Putting risk register and project plan together



David Hulett has a presentation on his website, projectrisk.com, entitled "Schedule Risk Analysis using the Risk Driver Method and Monte Carlo Simulation".  In this presentation, he develops an interesting operating idea: first, shift the Monte Carlo method to the higher level of events on the risk register, and then use those results as drivers on the schedule.

His idea he explains this way:
"Applying first principles requires that the risk to the project schedule be clearly and directly driven by identified and quantified risks. In the Risk Driver Method the risks from the Risk Register drive the simulation.

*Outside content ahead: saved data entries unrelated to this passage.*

# Phonons of Ag2O in DFT: LiAgH2O2

Calculated with VASP (r²SCAN+rVV10) and phonopy.

## The displacements

| Run | Atom | Displacement (Å) | Energy above the undisplaced cell (meV) | Restoring force over displacement (eV/Å²) | Electronic steps |
| --- | --- | --- | --- | --- | --- |
| 1 | O 1 | 0.0179 0.0089 0.0000 | 3.66 | 14.190 | 10 |
| 2 | Ag 19 | 0.0179 0.0089 0.0000 | 3.77 | 14.719 | 10 |
| 3 | Ag 28 | 0.0179 0.0089 0.0000 | 1.38 | 2.769 | 10 |
| 4 | Ag 28 | 0.0000 −0.0179 0.0089 | 1.37 | 2.771 | 10 |
| 5 | Ag 28 | 0.0089 0.0000 −0.0179 | 3.75 | 14.636 | 10 |
| 6 | O 1 | −0.0179 −0.0089 0.0000 | 3.64 | 14.118 | 10 |
| 7 | Ag 19 | −0.0179 −0.0089 0.0000 | 3.74 | 14.622 | 10 |
| 8 | Ag 28 | −0.0179 −0.0089 0.0000 | 1.37 | 2.772 | 10 |
| 9 | Ag 28 | 0.0000 0.0179 −0.0089 | 1.37 | 2.768 | 10 |
| 10 | Ag 28 | −0.0089 0.0000 0.0179 | 3.74 | 14.630 | 10 |

## The run that the report quotes

```
DAV:   4    -0.786667173933E+03    0.90133E-02   -0.26944E-02 10024   0.104E+00    0.193E-01
DAV:   5    -0.786667271270E+03   -0.97337E-04   -0.46893E-03 10176   0.569E-01    0.852E-02
DAV:   6    -0.786667496075E+03   -0.22481E-03   -0.88276E-04 11680   0.126E-01    0.529E-02
DAV:   7    -0.786667599346E+03   -0.10327E-03   -0.10634E-04 11304   0.500E-02    0.160E-02
DAV:   8    -0.786667593249E+03    0.60968E-05   -0.12882E-05  7840   0.307E-02    0.399E-03
DAV:   9    -0.786667586175E+03    0.70736E-05   -0.32963E-06  4472   0.855E-03    0.205E-03
DAV:  10    -0.786667585529E+03    0.64593E-06   -0.12553E-06  4160   0.660E-03
   1 F= -.78666759E+03 E0= -.78666759E+03  d E =-.262922E-09
```

```
  FREE ENERGIE OF THE ION-ELECTRON SYSTEM (eV)
  ---------------------------------------------------
  free  energy   TOTEN  =      -786.66758553 eV

  energy  without entropy=     -786.66758553  energy(sigma->0) =     -786.66758553
 POSITION                                       TOTAL-FORCE (eV/Angst)
 -----------------------------------------------------------------------------------
      7.11404     -7.08721     -2.36538        -0.253733     -0.127122      0.008519
     11.82692      2.36538     -7.09615         0.003342      0.001337     -0.000822
      7.09615     -2.36538     -7.09615         0.000034      0.000785     -0.000026
      7.09615     -2.36538     -2.36538         0.000723      0.002015     -0.001059
     11.82692     -2.36538     -2.36538         0.002384      0.000467      0.000175
      7.09615      2.36538     -2.36538        -0.000109     -0.000044     -0.000360
      2.36538     -2.36538     -2.36538        -0.000327     -0.000960      0.000712
      7.09615     -2.36538      2.36538        -0.000511     -0.000340      0.001110
      2.36538     -7.09615      2.36538         0.000825      0.000525     -0.000891
      9.46154     -0.00000     -4.73077        -0.008615     -0.004559      0.000865
      4.73077     -4.73077     -4.73077        -0.001118     -0.001053      0.000128
      9.46154     -4.73077     -4.73077        -0.008655     -0.004800      0.000610
      9.46154     -4.73077      0.00000         0.000626      0.001197      0.001412
      4.73077     -0.00000     -4.73077        -0.000044      0.001108     -0.001859
      9.46154     -0.00000      0.00000         0.000702      0.000256      0.000122
      4.73077     -4.73077     -0.00000        -0.008710     -0.003901      0.001084
      0.00000      0.00000      0.00000        -0.009392     -0.005683     -0.000421
      4.73077     -0.00000     -0.00000        -0.001140     -0.001199     -0.001044
      8.27885     -5.91346     -3.54808         0.103714      0.100258     -0.095611
     13.00961      3.54808     -8.27885        -0.001726     -0.001583      0.000839
      3.54808     -1.18269      1.18269         0.000159      0.002735     -0.001613
      8.27885     -1.18269     -3.54808         0.000602      0.000236     -0.000159
      3.54808     -5.91346     -3.54808         0.003702     -0.000496     -0.000935
      8.27885     -5.91346      1.18269         0.001778      0.002068     -0.000512
      3.54808     -1.18269     -3.54808        -0.001319     -0.002070      0.001477
      8.27885     -1.18269      1.18269        -0.001648     -0.001259      0.000733
      3.54808     -5.91346      1.18269        -0.000341      0.000444      0.000349
      5.91346     -5.91346     -1.18269         0.039296     -0.025896     -0.030837
     10.64423      3.54808     -5.91346         0.002439      0.000573      0.000985
      5.91346     -1.18269     -5.91346         0.000480      0.001396     -0.001361
      5.91346     -1.18269     -1.18269        -0.000242      0.000250      0.000050
     10.64423     -1.18269     -1.18269        -0.000657      0.000366      0.000725
      5.91346     -5.91346      3.54808        -0.000864      0.000724      0.000453
      1.18269     -1.18269     -1.18269         0.000578     -0.001148     -0.000898
     10.64423     -1.18269     -5.91346        -0.000323      0.000188      0.000591
      5.91346     -5.91346     -5.91346        -0.000058     -0.001533      0.000101
      8.27885      1.18269     -5.91346         0.039333     -0.026815      0.030347
     13.00961      1.18269     -5.91346        -0.001097      0.000851     -0.000553
      8.27885     -3.54808     -5.91346         0.000886     -0.001235      0.001123
      8.27885     -3.54808     -1.18269         0.000722      0.001234      0.001730
      3.54808     -8.27885     -1.18269         0.002845      0.001173     -0.001802
      8.27885      1.18269     -1.18269        -0.000144     -0.000018     -0.000129
      3.54808     -3.54808     -1.18269        -0.000248     -0.000006      0.000653
      8.27885     -3.54808      3.54808        -0.001341      0.000488     -0.000658
      3.54808      1.18269     -1.18269        -0.000984     -0.001152     -0.000512
      5.91346     -8.27885     -3.54808         0.098154      0.093316      0.088590
     10.64423      1.18269     -8.27885         0.003391     -0.001188     -0.000319
      1.18269     -3.54808      1.18269        -0.000262     -0.000227     -0.000718
      5.91346     -3.54808     -3.54808        -0.000682      0.001243      0.000178
     10.64423     -3.54808     -3.54808        -0.001453     -0.001499     -0.000853
      5.91346      1.18269     -3.54808         0.000530      0.000906      0.000359
     10.64423      1.18269     -3.54808        -0.001273      0.000378     -0.000159
      5.91346     -3.54808      1.18269         0.000709     -0.000822     -0.000078
     10.64423     -3.54808      1.18269        -0.000936      0.000089      0.000169
 -----------------------------------------------------------------------------------
    total drift:                                0.001307      0.001152     -0.001426
```

## Frequencies at the wave vectors that the supercell holds, in THz

(0.222, −0.444, 0.111): 0.24i 0.41 1.40 1.45 1.55 1.62 1.75 1.86 2.12 2.21 4.52 5.94 14.32 14.71 15.60 15.85 16.41 16.53

(0.333, 0.333, −0.333): 0.78 0.78 1.40 1.44 1.58 1.58 1.96 1.96 2.47 2.47 3.23 7.01 14.14 14.14 15.12 16.31 16.77 16.77

Further known sources of error: the form of the fit or interpolation.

The Risk Driver Method differs from older, more traditional approaches in which the activity durations and costs are given a 3-point estimate which results from the influence of, potentially, several risks which therefore cannot be individually distinguished and kept track of.

Also, since some risks will affect several activities, we cannot capture the entire influence of a risk using traditional 3-point estimates of impact on specific activities.

Here are the steps:

1. Assign risk distributions to the events on the risk register.  This is more than just a simple PxI calculation.  It means do a three point estimate on each risk event; the real world distribution, likely unknown, can be modeled as a Triangular distribution for simulation purposes.

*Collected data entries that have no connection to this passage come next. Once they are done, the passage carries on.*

# The vibrations of Ba5Eu2Se4O16

The nominal charges in Ba5Eu2Se4O16 are Ba +2, Eu +3, Se +4 and O -2. These are the harmonic vibrations of its low states, in a learned interatomic potential.

## S1, at 0.0 meV/atom

Harmonic phonons, in a supercell of 54 atoms: the mean frequency is 8.79 THz and the highest 25.46 THz.
This small supercell only interpolates most wave vectors, so imaginary modes in it are weak evidence of instability. They came out at q = (0.5, 0.5, 0), 1.35i THz (its cell is too large to follow); q = (0.5, 0.5, 0.5), 1.31i THz (its cell is too large to follow); q = (0.5, 0, 0.5), 1.02i THz (its cell is too large to follow); q = (0.5, 0, 0), 0.81i THz (its cell is too large to follow).
On the mesh, 1.2% of the modes came out below 0.3i THz. Imaginary modes count as real in what follows.
The zero-point energy is 54.6 meV/atom. The vibrational free energy is 8.6 meV/atom at 300 K and -256.1 at 900 K, with entropies of 3.39 and 6.39 k per atom.

The phonon dispersion of S1, the lowest state, and its density of states by element, from finite displacements in a supercell of 432 atoms in the learned potential, with no splitting of longitudinal and transverse optical modes at Γ. No branch is imaginary by more than 0.1i THz. The search's smaller supercell had given 1.35i THz at q = (0.5, 0.5, 0), which this one doesn't bear out. The top tenth of the frequency range, which ends near 25.7 THz, is 86% O by kinetic energy, and the lowest 15% of the modes are 63% Ba and 16% O.

The lowest optical mode at Γ, in S1: 1.17 THz (39 cm⁻¹). By kinetic energy it is 54% Ba and 32% O. The arrows give the atoms' displacements, much enlarged and seen along two edges of the cell. Those under 15% of the largest are left out.

The mode at Γ in which Eu carries most of the motion, in S1: 3.21 THz (107 cm⁻¹). By kinetic energy it is 63% Eu, 14% O, 13% Se and 10% Ba. The arrows give the atoms' displacements, much enlarged and seen along two edges of the cell. Those under 15% of the largest are left out.

The highest mode at Γ, in S1: 25.46 THz (849 cm⁻¹). By kinetic energy it is 87% O and 13% Se. The arrows give the atoms' displacements, much enlarged and seen along two edges of the cell. Those under 15% of the largest are left out.

## S2, at +1.4 meV/atom

Harmonic phonons, in a supercell of 54 atoms: the mean frequency is 8.75 THz and the highest 25.42 THz.
This small supercell only interpolates most wave vectors, so imaginary modes in it are weak evidence of instability. They came out at q = (0.5, 0.5, 0), 1.62i THz (its cell is too large to follow); q = (0.5, 0.5, 0.5), 1.45i THz (its cell is too large to follow); q = (0.5, 0, 0), 1.14i THz (its cell is too large to follow); q = (0.5, 0, 0.5), 1.08i THz (its cell is too large to follow).
On the mesh, 1.5% of the modes came out below 0.3i THz. Imaginary modes count as real in what follows.
The zero-point energy is 54.4 meV/atom. The vibrational free energy is 7.9 meV/atom at 300 K and -258.1 at 900 K, with entropies of 3.41 and 6.42 k per atom.

The phonon dispersion of S2, at +1.4 meV/atom, and its density of states by element, from finite displacements in a supercell of 432 atoms in the learned potential, with no splitting of longitudinal and transverse optical modes at Γ. No branch is imaginary by more than 0.1i THz. The search's smaller supercell had given 1.62i THz at q = (0.5, 0.5, 0), which this one doesn't bear out. The top tenth of the frequency range, which ends near 25.7 THz, is 86% O by kinetic energy, and the lowest 15% of the modes are 62% Ba and 17% O.

## S3, at +2.7 meV/atom

Harmonic phonons, in a supercell of 54 atoms: the mean frequency is 8.76 THz and the highest 25.43 THz.
This small supercell only interpolates most wave vectors, so imaginary modes in it are weak evidence of instability. They came out at q = (0.5, 0.5, 0.5), 1.87i THz (its cell is too large to follow); q = (0.5, 0.5, 0), 1.82i THz (its cell is too large to follow); q = (0.5, 0, 0.5), 1.49i THz (its cell is too large to follow); q = (0.5, 0, 0), 1.44i THz (its cell is too large to follow).
On the mesh, 2.0% of the modes came out below 0.3i THz. Imaginary modes count as real in what follows.
The zero-point energy is 54.6 meV/atom. The vibrational free energy is 8.3 meV/atom at 300 K and -257.0 at 900 K, with entropies of 3.40 and 6.40 k per atom.

The phonon dispersion of S3, at +2.7 meV/atom, and its density of states by element, from finite displacements in a supercell of 432 atoms in the learned potential, with no splitting of longitudinal and transverse optical modes at Γ. No branch is imaginary by more than 0.1i THz. The search's smaller supercell had given 1.87i THz at q = (0.5, 0.5, 0.5), which this one doesn't bear out. The top tenth of the frequency range, which ends near 25.6 THz, is 86% O by kinetic energy, and the lowest 15% of the modes are 64% Ba and 16% O.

2. Also evaluate whether or not the risk event, if it occurred, would actually effect every task on the schedule, or just some tasks, and--here's a twist--evaluate whether or not a true event would actually effect the schedule/cost plan. 

That is, if for example labor rate escalation is a risk event, and it actually occurs, does the escalation really get applied or not?  Perhaps there are reasons that the escalation, even though authorized, would not be applied in every case; only be applied in some cases.  Hulett recommends that the latter assessment be on a continuous scale of 0 to 1. 

With this evaluation, you now have two probabilities associated with a risk event: will it occur, and if it occurs, does it have an effect?

3. Now run a Monte Carlo on the schedule; then, run a Monte Carlo on the risk register; then create an intersection between them, in effect identifying correlations between schedule and risk drivers.

What do you get?  You get a simulation result that integrates the probabilistic characteristics of the risk events on the risk register with the probabilistic characteristics of the schedule/resource plan. 

Of course, this is method is all but impossible without a tool to model both the three point estimates and the correlations. That's more or less the secret sauce behind the curtain, but nonetheless the idea of the risk driver method is first rate.